◆ What to do ◆
A – According to the text on the Kane County coroner's office, about how much does Russell say the coroner facility in Kankakee costs?
B – Decide whether each statement agrees with the text on the Kane County coroner's office, answering yes or no and quoting the words that settle it: (i) Russell released his written statement on Friday. (ii) Lauzen has brought up the cost overruns several times in public forums. (iii) The county's surplus of about $8.8 million has been audited.

━━━━━ Page excerpt

When Kane County Chairman Chris Lauzen looks at the $19,632 cost overrun in Coroner Rob Russell's office, he sees spending that is about 20 percent more than Russell's predecessor's.

When Russell looks at that dollar figure, he sees a number that is about 450 times less than the county's $8.8 million expected budget surplus.

"What was all the fuss about?" Russell asked, in a written statement he released Thursday, after comparing the numbers.

The cost overruns for employees' salaries and autopsies in Russell's office have been a budgetary bruise Lauzen has poked several times in public forums. He's gone as far as to say the county board "really needs to help" Russell run his office.

In an interview Friday, Russell said the only thing he needs help with is his facility.

It would only take a fraction of the county's budget surplus to build him a modern facility free of problems such as failing morgue freezers, Russell said. The county's unaudited surplus stands at about $8.8 million.

Russell said the coroner facility in Kankakee costs about $1 million and is light-years ahead of Kane County's facility. But to confirm that price, and the need, Russell said he is recruiting a "coroner's assessment team" of several other coroners, members of the funeral industry and a member from the public at large to assess his infrastructure.

━━━━━━━━━━
━━━━━ Data listing

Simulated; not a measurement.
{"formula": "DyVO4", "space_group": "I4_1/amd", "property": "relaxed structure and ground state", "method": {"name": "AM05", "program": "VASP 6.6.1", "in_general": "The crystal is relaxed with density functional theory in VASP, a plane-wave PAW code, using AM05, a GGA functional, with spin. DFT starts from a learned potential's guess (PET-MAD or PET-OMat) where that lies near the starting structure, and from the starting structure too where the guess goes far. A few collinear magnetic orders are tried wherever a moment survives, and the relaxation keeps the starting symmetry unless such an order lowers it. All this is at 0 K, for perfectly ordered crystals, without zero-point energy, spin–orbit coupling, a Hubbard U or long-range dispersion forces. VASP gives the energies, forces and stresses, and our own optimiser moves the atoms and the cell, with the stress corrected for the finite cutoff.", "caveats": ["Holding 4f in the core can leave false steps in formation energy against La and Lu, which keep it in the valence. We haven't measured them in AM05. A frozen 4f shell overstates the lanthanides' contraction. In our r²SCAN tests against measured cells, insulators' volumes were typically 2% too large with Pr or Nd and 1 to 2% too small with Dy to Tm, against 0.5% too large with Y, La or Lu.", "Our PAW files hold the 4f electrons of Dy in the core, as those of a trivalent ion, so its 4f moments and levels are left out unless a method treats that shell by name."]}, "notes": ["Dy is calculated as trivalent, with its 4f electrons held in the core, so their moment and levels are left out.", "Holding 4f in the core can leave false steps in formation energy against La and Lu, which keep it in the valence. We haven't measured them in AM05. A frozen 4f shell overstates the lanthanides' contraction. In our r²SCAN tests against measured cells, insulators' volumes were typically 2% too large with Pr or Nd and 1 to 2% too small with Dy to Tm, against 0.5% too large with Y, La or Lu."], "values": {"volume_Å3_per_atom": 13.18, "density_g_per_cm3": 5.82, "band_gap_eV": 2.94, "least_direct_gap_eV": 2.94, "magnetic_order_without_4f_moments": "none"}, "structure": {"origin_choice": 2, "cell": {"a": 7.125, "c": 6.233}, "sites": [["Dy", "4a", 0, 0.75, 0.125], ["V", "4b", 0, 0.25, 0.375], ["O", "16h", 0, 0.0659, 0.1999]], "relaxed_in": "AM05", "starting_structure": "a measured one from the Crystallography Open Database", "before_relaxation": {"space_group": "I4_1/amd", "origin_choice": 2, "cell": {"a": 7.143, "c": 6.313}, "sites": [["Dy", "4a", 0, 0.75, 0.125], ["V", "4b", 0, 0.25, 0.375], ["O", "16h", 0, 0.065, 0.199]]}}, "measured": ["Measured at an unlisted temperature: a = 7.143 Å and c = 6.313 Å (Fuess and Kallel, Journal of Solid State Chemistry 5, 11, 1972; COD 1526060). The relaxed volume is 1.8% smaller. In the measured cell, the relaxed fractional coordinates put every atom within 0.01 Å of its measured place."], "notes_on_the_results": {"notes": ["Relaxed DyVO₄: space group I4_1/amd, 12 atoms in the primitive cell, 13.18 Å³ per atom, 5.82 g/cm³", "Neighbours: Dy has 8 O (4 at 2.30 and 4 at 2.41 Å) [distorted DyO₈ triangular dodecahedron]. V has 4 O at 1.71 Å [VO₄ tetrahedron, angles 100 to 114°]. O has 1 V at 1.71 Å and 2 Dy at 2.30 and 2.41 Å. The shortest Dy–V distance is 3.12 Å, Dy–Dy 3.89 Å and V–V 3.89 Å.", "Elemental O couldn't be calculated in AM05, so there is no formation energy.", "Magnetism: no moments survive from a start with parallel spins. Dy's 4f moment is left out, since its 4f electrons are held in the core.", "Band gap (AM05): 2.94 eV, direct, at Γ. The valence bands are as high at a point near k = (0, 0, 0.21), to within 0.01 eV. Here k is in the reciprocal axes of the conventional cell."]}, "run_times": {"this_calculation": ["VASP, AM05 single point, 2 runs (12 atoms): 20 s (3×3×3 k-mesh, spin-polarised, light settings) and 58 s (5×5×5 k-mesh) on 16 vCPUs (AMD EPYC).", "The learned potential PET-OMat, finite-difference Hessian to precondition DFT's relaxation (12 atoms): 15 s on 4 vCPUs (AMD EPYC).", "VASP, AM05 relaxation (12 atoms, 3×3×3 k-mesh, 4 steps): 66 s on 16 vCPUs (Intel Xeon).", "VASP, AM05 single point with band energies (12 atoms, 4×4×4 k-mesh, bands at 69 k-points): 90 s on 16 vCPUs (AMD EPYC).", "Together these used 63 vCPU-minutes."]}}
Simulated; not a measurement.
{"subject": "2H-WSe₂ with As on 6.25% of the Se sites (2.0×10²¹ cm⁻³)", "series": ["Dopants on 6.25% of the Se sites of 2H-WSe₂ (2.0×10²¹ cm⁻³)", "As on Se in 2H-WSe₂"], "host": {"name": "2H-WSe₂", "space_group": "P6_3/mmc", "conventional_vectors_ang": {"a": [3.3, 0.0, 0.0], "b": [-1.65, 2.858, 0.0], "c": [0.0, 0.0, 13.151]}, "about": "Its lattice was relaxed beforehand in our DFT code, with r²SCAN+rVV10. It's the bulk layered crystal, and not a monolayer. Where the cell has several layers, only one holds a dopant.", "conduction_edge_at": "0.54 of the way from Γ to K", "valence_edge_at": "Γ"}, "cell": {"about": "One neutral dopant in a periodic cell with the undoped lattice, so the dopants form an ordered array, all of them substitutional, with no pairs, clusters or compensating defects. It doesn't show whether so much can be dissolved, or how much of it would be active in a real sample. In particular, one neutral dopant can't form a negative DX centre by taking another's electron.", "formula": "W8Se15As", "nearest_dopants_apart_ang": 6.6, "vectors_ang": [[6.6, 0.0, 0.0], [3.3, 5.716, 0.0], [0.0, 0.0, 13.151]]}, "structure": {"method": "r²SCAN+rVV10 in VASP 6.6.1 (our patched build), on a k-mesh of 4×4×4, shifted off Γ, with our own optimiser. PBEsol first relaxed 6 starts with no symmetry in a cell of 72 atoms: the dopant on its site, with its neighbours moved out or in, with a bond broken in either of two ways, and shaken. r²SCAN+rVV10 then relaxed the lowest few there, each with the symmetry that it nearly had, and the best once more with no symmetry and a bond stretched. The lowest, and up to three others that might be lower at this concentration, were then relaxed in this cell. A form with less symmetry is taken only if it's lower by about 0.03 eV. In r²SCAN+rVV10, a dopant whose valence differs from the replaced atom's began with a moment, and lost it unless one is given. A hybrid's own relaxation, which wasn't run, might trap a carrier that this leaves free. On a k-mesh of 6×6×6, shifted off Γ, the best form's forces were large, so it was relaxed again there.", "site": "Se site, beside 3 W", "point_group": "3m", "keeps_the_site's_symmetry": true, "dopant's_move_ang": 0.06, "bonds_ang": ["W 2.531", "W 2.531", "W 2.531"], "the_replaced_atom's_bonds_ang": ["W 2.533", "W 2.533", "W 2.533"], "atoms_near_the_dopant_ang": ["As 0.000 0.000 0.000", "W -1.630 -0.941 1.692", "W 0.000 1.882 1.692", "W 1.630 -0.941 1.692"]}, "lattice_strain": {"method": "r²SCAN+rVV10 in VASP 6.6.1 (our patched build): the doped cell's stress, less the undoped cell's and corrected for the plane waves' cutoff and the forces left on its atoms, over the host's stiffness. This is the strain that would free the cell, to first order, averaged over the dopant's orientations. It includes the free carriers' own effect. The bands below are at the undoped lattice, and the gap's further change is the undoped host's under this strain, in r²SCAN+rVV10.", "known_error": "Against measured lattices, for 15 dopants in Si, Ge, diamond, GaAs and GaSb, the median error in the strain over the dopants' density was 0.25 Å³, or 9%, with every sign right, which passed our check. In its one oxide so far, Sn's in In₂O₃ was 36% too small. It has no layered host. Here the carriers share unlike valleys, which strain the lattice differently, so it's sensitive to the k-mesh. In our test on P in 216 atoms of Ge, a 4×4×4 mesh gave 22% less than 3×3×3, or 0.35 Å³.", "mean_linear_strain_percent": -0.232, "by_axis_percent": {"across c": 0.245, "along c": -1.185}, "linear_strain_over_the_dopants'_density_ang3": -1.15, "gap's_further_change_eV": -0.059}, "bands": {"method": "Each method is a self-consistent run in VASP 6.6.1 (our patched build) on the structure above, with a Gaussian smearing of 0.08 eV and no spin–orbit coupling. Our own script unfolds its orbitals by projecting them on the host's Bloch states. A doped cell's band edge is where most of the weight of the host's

━━━━━━━━━━
━━━━━ Data listing

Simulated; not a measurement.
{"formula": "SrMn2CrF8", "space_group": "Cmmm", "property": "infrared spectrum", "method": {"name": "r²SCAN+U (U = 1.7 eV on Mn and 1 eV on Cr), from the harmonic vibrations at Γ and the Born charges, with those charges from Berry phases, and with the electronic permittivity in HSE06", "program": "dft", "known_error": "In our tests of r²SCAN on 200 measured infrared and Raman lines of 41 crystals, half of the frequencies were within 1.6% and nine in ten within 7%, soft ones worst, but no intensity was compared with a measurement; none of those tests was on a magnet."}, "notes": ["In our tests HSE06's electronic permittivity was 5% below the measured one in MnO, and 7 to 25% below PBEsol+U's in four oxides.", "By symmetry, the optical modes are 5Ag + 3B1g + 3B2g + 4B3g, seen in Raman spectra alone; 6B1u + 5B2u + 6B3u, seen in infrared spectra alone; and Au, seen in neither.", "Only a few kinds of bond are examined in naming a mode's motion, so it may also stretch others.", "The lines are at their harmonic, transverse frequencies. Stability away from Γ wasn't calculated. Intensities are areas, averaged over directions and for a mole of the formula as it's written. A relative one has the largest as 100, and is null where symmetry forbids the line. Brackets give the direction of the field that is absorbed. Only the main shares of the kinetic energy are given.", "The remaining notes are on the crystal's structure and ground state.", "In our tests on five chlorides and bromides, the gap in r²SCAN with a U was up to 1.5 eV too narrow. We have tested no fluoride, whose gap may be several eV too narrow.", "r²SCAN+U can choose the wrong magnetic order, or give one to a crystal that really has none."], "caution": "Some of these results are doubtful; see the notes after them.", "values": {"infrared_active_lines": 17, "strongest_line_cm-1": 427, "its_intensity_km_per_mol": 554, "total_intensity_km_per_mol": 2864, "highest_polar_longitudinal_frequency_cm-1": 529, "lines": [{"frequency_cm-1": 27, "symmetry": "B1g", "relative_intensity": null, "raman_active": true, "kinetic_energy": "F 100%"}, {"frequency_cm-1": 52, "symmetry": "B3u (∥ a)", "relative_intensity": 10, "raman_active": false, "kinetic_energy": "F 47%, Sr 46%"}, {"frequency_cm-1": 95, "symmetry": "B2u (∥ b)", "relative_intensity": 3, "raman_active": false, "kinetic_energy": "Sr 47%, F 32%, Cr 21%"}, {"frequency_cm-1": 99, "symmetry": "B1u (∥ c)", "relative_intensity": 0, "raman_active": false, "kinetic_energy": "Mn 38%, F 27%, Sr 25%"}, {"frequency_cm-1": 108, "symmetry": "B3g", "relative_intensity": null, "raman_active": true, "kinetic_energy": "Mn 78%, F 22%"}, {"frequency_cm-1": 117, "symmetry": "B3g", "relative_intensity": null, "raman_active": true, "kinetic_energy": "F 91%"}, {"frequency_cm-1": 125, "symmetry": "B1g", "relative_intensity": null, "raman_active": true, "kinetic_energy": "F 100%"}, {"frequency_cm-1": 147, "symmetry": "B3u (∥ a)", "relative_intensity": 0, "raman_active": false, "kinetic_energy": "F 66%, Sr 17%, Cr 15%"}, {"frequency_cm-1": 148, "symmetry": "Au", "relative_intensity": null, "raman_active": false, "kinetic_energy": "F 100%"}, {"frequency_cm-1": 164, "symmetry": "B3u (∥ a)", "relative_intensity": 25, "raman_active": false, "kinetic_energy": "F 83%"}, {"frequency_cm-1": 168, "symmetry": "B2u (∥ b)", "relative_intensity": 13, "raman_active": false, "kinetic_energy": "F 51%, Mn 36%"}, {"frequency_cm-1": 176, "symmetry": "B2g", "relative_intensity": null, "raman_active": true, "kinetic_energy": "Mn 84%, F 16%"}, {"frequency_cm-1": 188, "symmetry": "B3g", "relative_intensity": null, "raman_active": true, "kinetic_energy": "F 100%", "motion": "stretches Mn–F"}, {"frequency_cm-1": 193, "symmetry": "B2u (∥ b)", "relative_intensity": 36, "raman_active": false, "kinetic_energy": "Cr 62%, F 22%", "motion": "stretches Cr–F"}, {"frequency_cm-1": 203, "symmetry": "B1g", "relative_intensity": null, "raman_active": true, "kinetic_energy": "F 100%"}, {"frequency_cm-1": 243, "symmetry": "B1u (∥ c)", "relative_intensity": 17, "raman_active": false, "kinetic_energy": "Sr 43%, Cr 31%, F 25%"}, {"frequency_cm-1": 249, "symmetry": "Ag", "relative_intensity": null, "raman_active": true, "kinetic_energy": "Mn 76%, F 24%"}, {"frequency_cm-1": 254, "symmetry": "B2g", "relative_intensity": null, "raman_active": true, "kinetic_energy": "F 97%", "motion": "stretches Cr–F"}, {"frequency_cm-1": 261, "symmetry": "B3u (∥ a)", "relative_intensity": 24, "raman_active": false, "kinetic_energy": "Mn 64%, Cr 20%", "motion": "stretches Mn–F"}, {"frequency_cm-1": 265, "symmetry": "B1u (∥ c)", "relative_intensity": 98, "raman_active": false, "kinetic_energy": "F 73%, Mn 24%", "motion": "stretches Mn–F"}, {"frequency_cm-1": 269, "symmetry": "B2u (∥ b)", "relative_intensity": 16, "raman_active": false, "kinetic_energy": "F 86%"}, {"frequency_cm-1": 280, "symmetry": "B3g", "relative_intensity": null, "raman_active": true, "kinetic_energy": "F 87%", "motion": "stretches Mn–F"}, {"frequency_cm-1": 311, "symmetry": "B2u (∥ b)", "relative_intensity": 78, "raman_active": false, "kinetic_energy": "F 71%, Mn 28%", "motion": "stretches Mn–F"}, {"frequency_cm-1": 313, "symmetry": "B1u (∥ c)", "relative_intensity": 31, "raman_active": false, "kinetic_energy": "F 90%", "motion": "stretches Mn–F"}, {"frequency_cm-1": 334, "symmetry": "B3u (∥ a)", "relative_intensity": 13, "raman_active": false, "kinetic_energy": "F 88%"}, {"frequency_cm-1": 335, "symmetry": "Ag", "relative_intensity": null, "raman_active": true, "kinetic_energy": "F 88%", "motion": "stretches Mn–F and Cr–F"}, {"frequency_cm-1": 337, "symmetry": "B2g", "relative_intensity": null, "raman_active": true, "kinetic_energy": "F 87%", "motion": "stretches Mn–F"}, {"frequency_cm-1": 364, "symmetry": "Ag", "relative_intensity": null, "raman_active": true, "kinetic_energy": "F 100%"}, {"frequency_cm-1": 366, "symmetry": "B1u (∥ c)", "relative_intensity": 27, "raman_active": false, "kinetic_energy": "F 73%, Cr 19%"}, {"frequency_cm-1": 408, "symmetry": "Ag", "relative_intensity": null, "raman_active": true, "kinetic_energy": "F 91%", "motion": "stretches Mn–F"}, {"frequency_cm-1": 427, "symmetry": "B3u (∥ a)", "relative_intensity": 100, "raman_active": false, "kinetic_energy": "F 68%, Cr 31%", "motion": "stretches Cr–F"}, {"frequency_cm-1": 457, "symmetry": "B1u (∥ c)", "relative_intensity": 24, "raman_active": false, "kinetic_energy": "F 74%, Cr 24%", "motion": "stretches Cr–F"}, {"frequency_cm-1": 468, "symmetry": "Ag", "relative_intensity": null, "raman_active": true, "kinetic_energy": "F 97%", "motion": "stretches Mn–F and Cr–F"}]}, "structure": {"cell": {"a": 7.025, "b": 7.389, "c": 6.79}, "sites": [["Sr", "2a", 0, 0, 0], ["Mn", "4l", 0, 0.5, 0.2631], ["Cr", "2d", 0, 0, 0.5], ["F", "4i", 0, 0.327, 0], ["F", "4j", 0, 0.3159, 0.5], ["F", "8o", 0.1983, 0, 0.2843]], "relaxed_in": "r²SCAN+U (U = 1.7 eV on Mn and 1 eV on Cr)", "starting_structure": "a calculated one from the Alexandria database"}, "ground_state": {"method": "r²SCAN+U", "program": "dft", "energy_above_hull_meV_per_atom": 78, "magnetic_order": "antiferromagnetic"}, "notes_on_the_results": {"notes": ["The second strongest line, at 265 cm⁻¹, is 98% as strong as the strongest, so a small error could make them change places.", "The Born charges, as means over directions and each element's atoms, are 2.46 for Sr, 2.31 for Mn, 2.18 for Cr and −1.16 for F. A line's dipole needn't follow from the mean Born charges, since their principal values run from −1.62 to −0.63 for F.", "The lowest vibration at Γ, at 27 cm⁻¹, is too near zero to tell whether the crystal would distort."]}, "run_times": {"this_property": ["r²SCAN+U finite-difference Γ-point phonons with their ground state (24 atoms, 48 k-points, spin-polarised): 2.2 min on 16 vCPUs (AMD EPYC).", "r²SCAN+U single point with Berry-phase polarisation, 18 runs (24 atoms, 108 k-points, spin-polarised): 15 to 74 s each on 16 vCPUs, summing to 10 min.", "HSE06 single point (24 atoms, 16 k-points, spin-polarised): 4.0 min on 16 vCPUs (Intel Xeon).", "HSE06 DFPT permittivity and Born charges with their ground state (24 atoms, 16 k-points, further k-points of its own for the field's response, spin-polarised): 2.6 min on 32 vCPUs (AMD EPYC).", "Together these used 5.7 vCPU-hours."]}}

━━━━━━━━━━

◆ Results of the tasks ◆
A – About $1 million.

B – (i) No: "in a written statement he released Thursday". (ii) Yes: "a budgetary bruise Lauzen has poked several times in public forums". (iii) No: "The county's unaudited surplus stands at about $8.8 million."